Answer: This is the real issue in fire and emergency services marketing. How do we maintain a consistently positive image so that we can maintain our budgets to deal with all of the demands on our service? We can’t achieve this goal if there is a sense out there that there are too many of us and that we don’t need the money because the fire problem in the U.S. has diminished so much. We have not done a good enough job of demonstrating our many services to our markets, nor have we demonstrated that we still have a significant fire and fire death problem in the U.S.

Over the past few months, a number of well-placed articles about the fire service have appeared in the print media. Some of these are politically motivated and, hopefully, will have a short-term effect. Political articles can be invitations for a no-win contest. Among other points of contention, the idea that the fire service is on the verge of obsolescence seems to be a consistent theme in these articles.

Two such pieces appeared in The New York Times: an editorial defended the closing of firehouses in New York City and a column by Clyde Haberman focused on the negative behavior of a few firefighters on Staten Island. The conjecture was that the firefighters who got in trouble had too much time on their hands, implying that this is a result of a diminishing need for firefighters. The main reason for this excess time, the articles contends, is that we have been so successful in reducing the fire problem that there’s less for firefighters to do.

The thrust of an article in a right-wing think-tank magazine, American Enterprise (published by the American Enterprise Institute), by Eli Lehrer was that the International Association of Fire Fighters (IAFF) is correct in supporting John Kerry for president because the fire service is on its way to obsolescence. The implication is that the Bush administration has given appropriate weight to the financial needs of the fire service by diminishing its financial support. Kerry wants to hire 100,000 new firefighters, in addition to making the FIRE Act more robust. As Lehrer noted, “America’s 291,650 professional firefighters want to keep their jobs; indeed, they will need all the help they can get: Despite the heroic image firefighters earned on 9/11, the profession is currently staring into the abyss of obsolescence.
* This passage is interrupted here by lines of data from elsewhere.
Relaxed structures: MoSTe

One point defect at a time was put into MoSTe: S vacancy (site 3 of 4); F interstitial. The perfect cell has 36 atoms. Its lattice was held, and the atoms relaxed.

MoSTe (P3m1), relaxed in rVV10:
{"group": "P3m1", "cell": {"a": 3.401, "c": 26.634}, "sites": [["Mo", "1b", "1/3", "2/3", 0.141], ["Mo", "1b", "1/3", "2/3", 0.615], ["Mo", "1c", "2/3", "1/3", 0.3906], ["Mo", "1c", "2/3", "1/3", 0.8647], ["S", "1b", "1/3", "2/3", 0.446], ["S", "1c", "2/3", "1/3", 0.1967], ["S", "1c", "2/3", "1/3", 0.558], ["S", "1c", "2/3", "1/3", 0.672], ["Te", "1b", "1/3", "2/3", 0.3181], ["Te", "1b", "1/3", "2/3", 0.7931], ["Te", "1b", "1/3", "2/3", 0.936], ["Te", "1c", "2/3", "1/3", 0.0686]]}

A neutral S vacancy (site 3 of 4) in MoSTe (P3m1), 36-atom cell, spin-polarized, relaxed in rVV10:
{"group": "P31m", "cell": {"a": 5.891, "c": 26.634}, "sites": [["Mo", "1a", 0, 0, 0.1329], ["Mo", "1a", 0, 0, 0.6084], ["Mo", "2b", "1/3", "2/3", 0.1335], ["Mo", "2b", "1/3", "2/3", 0.6083], ["Mo", "3c", 0, 0.3333, 0.8576], ["Mo", "3c", 0, 0.4023, 0.3832], ["S", "1a", 0, 0, 0.3807], ["S", "1a", 0, 0, 0.8018], ["S", "2b", "1/3", "2/3", 0.3212], ["S", "2b", "1/3", "2/3", 0.4452], ["S", "2b", "1/3", "2/3", 0.8018], ["S", "3c", 0, 0.3329, 0.5529], ["Te", "1a", 0, 0, 0.93], ["Te", "2b", "1/3", "2/3", 0.9299], ["Te", "3c", 0, 0.3318, 0.2049], ["Te", "3c", 0, 0.3334, 0.6808], ["Te", "3c", 0, 0.3339, 0.062]]}

Relaxed structures: Ga2CS

A uniaxial stress strained Ga2CS along [0001]. Positive strain is tensile. Indices refer to the conventional cell of the ordered crystal (R3m). The atoms and the rest of the lattice relaxed, so that the only stress is the imposed one.

Ga2CS (R3m), relaxed in PBE (VASP):
{"group": "R3m", "cell": {"a": 3.511, "c": 18.648}, "sites": [["C", "3a", 0, 0, 0.3735], ["Ga", "3a", 0, 0, 0.0215], ["Ga", "3a", 0, 0, 0.4789], ["S", "3a", 0, 0, 0.8761]]}

Ga2CS (R3m), relaxed in MS2 (GPAW):
{"group": "R3m", "cell": {"a": 3.509, "c": 18.435}, "sites": [["C", "3a", 0, 0, 0.3723], ["Ga", "3a", 0, 0, 0.0205], ["Ga", "3a", 0, 0, 0.4795], ["S", "3a", 0, 0, 0.8776]]}

Ga2CS (R3m), -2% uniaxial strain along [0001], relaxed in PBE (VASP):
{"group": "R3m", "cell": {"a": 3.52, "c": 18.274}, "sites": [["C", "3a", 0, 0, 0.6273], ["Ga", "3a", 0, 0, 0.5204], ["Ga", "3a", 0, 0, 0.9796], ["S", "3a", 0, 0, 0.1227]]}

Ga2CS (R3m), -2% uniaxial strain along [0001], relaxed in MS2 (GPAW):
{"group": "R3m", "cell": {"a": 3.52, "c": 18.066}, "sites": [["C", "3a", 0, 0, 0.6285], ["Ga", "3a", 0, 0, 0.5198], ["Ga", "3a", 0, 0, 0.9802], ["S", "3a", 0, 0, 0.1215]]}

Ga2CS (R3m), -1% uniaxial strain along [0001], relaxed in PBE (VASP):
{"group": "R3m", "cell": {"a": 3.515, "c": 18.46}, "sites": [["C", "3a", 0, 0, 0.6269], ["Ga", "3a", 0, 0, 0.5208], ["Ga", "3a", 0, 0, 0.9791], ["S", "3a", 0, 0, 0.1232]]}

Ga2CS (R3m), -1% uniaxial strain along [0001], relaxed in MS2 (GPAW):
{"group": "R3m", "cell": {"a": 3.514, "c": 18.251}, "sites": [["C", "3a", 0, 0, 0.6281], ["Ga", "3a", 0, 0, 0.5201], ["Ga", "3a", 0, 0, 0.9799], ["S", "3a", 0, 0, 0.1219]]}

Ga2CS (R3m), +1% uniaxial strain along [0001], relaxed in PBE (VASP):
{"group": "R3m", "cell": {"a": 3.508, "c": 18.833}, "sites": [["C", "3a", 0, 0, 0.3738], ["Ga", "3a", 0, 0, 0.0222], ["Ga", "3a", 0, 0, 0.4786], ["S", "3a", 0, 0, 0.8753]]}

Ga2CS (R3m), +1% uniaxial strain along [0001], relaxed in MS2 (GPAW):
{"group": "R3m", "cell": {"a": 3.505, "c": 18.619}, "sites": [["C", "3a", 0, 0, 0.3727], ["Ga", "3a", 0, 0, 0.021], ["Ga", "3a", 0, 0, 0.4792], ["S", "3a", 0, 0, 0.877]]}

Ga2CS (R3m), +2% uniaxial strain along [0001], relaxed in PBE (VASP):
{"group": "R3m", "cell": {"a": 3.505, "c": 19.02}, "sites": [["C", "3a", 0, 0, 0.3742], ["Ga", "3a", 0, 0, 0.023], ["Ga", "3a", 0, 0, 0.4783], ["S", "3a", 0, 0, 0.8745]]}

Ga2CS (R3m), +2% uniaxial strain along [0001], relaxed in MS2 (GPAW):
{"group": "R3m", "cell": {"a": 3.501, "c": 18.804}, "sites": [["C", "3a", 0, 0, 0.3731], ["Ga", "3a", 0, 0, 0.0217], ["Ga", "3a", 0, 0, 0.4789], ["S", "3a", 0, 0, 0.8763]]}

Ga2CS (R3m), +2% uniaxial strain along [0001], other dimensions held, relaxed in PBE (VASP):
{"group": "R3m", "cell": {"a": 3.511, "c": 19.02}, "sites": [["C", "3a", 0, 0, 0.3742], ["Ga", "3a", 0, 0, 0.0231], ["Ga", "3a", 0, 0, 0.4783], ["S", "3a", 0, 0, 0.8744]]}

Ga2CS (R3m), +2% uniaxial strain along [0001], other dimensions held, relaxed in MS2 (GPAW):
{"group": "R3m", "cell": {"a": 3.509, "c": 18.804}, "sites": [["C", "3a", 0, 0, 0.6269], ["Ga", "3a", 0, 0, 0.521], ["Ga", "3a", 0, 0, 0.9783], ["S", "3a", 0, 0, 0.1238]]}

Relaxed structures: Zr2Ir

In Zr2Ir, every Zr atom was replaced by Sc, Ti or Hf. Each began in the structure of Zr2Ir, and the atoms and the lattice relaxed within its symmetry.

Sc2Ir (I4/mcm), relaxed in PBEsol (VASP):
{"group": "I4/mcm", "cell": {"a": 6.374, "c": 5.783}, "sites": [["Ir", "4a", 0, 0, 0.25], ["Sc", "8h", 0.1782, 0.3218, 0.5]]}

Ti2Ir (I4/mcm), relaxed in PBEsol (VASP):
{"group": "I4/mcm", "cell": {"a": 6.026, "c": 5.439}, "sites": [["Ir", "4a", 0, 0, 0.25], ["Ti", "8h", 0.1708, 0.3292, 0.5]]}

Hf2Ir (I4/mcm), relaxed in r2SCAN (VASP):
{"group": "I4/mcm", "cell": {"a": 6.424, "c": 5.74}, "sites": [["Hf", "8h", 0.1756, 0.3244, 0.5], ["Ir", "4a", 0, 0, 0.25]]}

Hf2Ir (I4/mcm), relaxed in PBEsol (VASP):
{"group": "I4/mcm", "cell": {"a": 6.391, "c": 5.665}, "sites": [["Hf", "8h", 0.1734, 0.3266, 0.5], ["Ir", "4a", 0, 0, 0.25]]}

Ti2Ir (I4/mcm), held on the lattice of Zr2Ir, relaxed in r2SCAN (VASP):
{"group": "I4/mcm", "cell": {"a": 6.504, "c": 5.787}, "sites": [["Ir", "4a", 0, 0, 0.25], ["Ti", "8h", 0.1908, 0.3092, 0.5]]}

Ti2Ir (I4/mcm), held on the lattice of Zr2Ir, relaxed in PBEsol (VASP):
{"group": "I4/mcm", "cell": {"a": 6.463, "c": 5.657}, "sites": [["Ir", "4a", 0, 0, 0.25], ["Ti", "8h", 0.1884, 0.3116, 0.5]]}

Relaxed structures: BaMnWSnO6

In BaMnWSnO6, every Sn atom was replaced by Si or Hf. Each began in the structure of BaMnWSnO6, and the atoms and the lattice relaxed within its symmetry.

BaMnWSnO6 (F-43m), spin-polarized, unstable to distortion according to a learned potential, relaxed in PBEsol (VASP):
{"group": "F-43m", "cell": {"a": 8.056}, "sites": [["Ba", "4c", 0.25, 0.25, 0.25], ["Mn", "4a", 0, 0, 0], ["O", "24f", 0, 0, 0.2598], ["Sn", "4d", 0.25, 0.25, 0.75], ["W", "4b", 0, 0, 0.5]]}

Nearly every major city has reduced its firefighting ranks in the last three years, and, while federal grants to fire departments will remain at nearly double the levels of 2002, the Bush administration has proposed a fiscal 2005 budget that would give firefighters less federal aid than they got in 2004. Firefighting cuts at the local and federal levels make good sense because professional firefighting has become almost boring. New building practices, technology, professional emergency management and exigencies of homeland security are sending firefighters the way of blacksmiths and slide rule manufacturers.”

We have seen these kinds of articles before and we will see them again. But there are important points to observe. First, these articles are from totally divergent sources, one liberal and one conservative, yet they say the same thing. The New York Times is a very influential liberal newspaper. The American Enterprise Institute, founded in 1943, possesses some fairly influential and noted academics, politicians and statesmen who happen to have a very conservative view of the world.

While politically motivated messages are usually taken with significant beakers of salt, the underlying meaning for us is to be vigilant and, in some cases, take immediate and decisive action. This is especially true when the facts don’t bear out the message. People have a way of believing these things, especially when they are presented in media many people trust.